President Ahmadinejad and his government deserve much of the scorn heaped on them if for no other reason than his and some of his officials’ singular and puerile obsession with the Holocaust, which most Iranians feel has nothing to do with them. But if Ahmadinejad is best known in the West for his outbursts on the Holocaust, Israel, and Iran’s more forceful defiance in pursuing a nuclear program, he represented far more to average Iranians the summer they elected him to the presidency.
On a hot night a few days after Ahmadinejad’s inauguration in August 2005, in a comfortably air-conditioned hired car in Tehran, I sat next to the college-educated driver, a clean-cut man in his late twenties who, with his impeccably clean car, manner, and dress, could easily be from the wealthy tree-lined neighborhood in the north of the city where I was headed. When I asked him about the elections that had brought Ahmadinejad to power, the subject of every conversation in Tehran at the time, he pointed to a group of girls in the car next to us: heavily made-up, on their cell phones, and with scarves barely covering their well-coiffed heads. “Some people,” he said, “think that freedom means men being able to wear shorts or women to go about without the hijab. Others think that freedom means having a full belly.” He paused for a moment. “There’s just more of the latter,” he said, forcefully changing gears as if to emphasize the point, which I took to mean that he had voted for the president. When we arrived at the slick apartment building that was my destination, I felt almost embarrassed that to him I must have represented one of the people who, with a stomach about to be made full, felt that freedom did indeed mean that people might dress as they please. But there was no tension in the car, and in fact he
enthusiastically engaged in the most traditional form of ta’arouf, which in a taxi ride means having to sometimes beg the driver to take your money. “How much do I owe you?” I asked, fumbling with the thick stacks of well-worn Iranian money in my hands, all of which added up to less than thirty dollars.

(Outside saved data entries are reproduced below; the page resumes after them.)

{"formula": "monoclinic In2 O3", "sg": "#12", "xc": "r2SCAN", "mean distance from the In site to its first shell of neighbours [Å]": 2.239}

DFT results

We ran r2SCAN on CsNa<sub>3</sub>N<sub>4</sub>O<sub>12</sub> (R32, rhombohedral) and found that its effective mass of electrons is 2.90 m₀.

Calculated properties

According to HSE03, Al2Ir2MnNiZr2 [P-4m2] has a density of states within about 0.2 eV of the Fermi level of 0.302 states/eV per atom.
According to vdW-DF2, Mg2Y2Rh4SnSi3 [P1] has a density of states within about 0.4 eV of the Fermi level of 0.466 states/eV per atom.
At the HSE06 level, Cd3Hg3Se2Te6Zn2 [P1] shows a calculated smallest direct gap of 0.843 eV.
According to PBEsol, Ge2Sc2Te7 [C2/m] has a lattice constant a of 9.645 Å, a lattice constant b of 11.53 Å, a lattice constant c of 6.645 Å, a density of 5.137 g/cm³, a mean distance to the nearest neighbour of 2.681 Å and a β of the conventional cell of 99.17 °.
According to HSE06, CaIn2O6Si [Cc] (-3.6% biaxial strain parallel to (001), zero out-of-plane strain) has a calculated band gap of 4.09 eV.
According to revTPSS, YVS4 [I41/a] has a hole mass (harmonic mean over directions) of 1.404 m_e.
At the HSE06 level, C6Mn2N6Ru [P-31m] shows a net moment of 0.00 μB/atom.
At the PBEsol level, Co3Pd5 [P4/mmm] (+1.5% equibiaxial strain in (001)) shows a net moment of 0.93 μB/atom.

“It’s unworthy” came the standard ta’arouf reply.
“No, please,” I insisted.
“Please, it’s nothing,” said the driver. Normally, at this stage one more “please” from me and the bill would be settled, usually to the driver’s advantage, but this young man was going for a bout of extreme ta’arouf.
“Please,” I implored him, counting out some bills.
“Absolutely not, you’re my guest,” he said.
“No, thanks very much, but really, I must pay you,” I insisted.
“I beg you,” he replied. For a moment I questioned whether this was not in fact classical ta’arouf but the more sinister form of the art that requires a decisive winner and loser in the verbal sparring, with the winner’s philosophical point having been acknowledged by the loser. Was he suggesting that he didn’t want to take my money because he was so scornful of the full bellies?
“Please,” I implored again, no longer caring if I appeared desperate or if I lost this round. “Please tell me how much the fare is.” That did it. He had made me really beg, and with a slightly scornful but not malicious smile he said, “Thirty-five hundred tomans” (about four dollars), and about five hundred more than the ride should have cost at the time. I paid him without disputing the amount and watched him turn his car around and leave, his smile, a little triumphant, not quite disappearing as he watched me through the window until he stepped heavily on the gas pedal, the car shrieking away down the narrow street.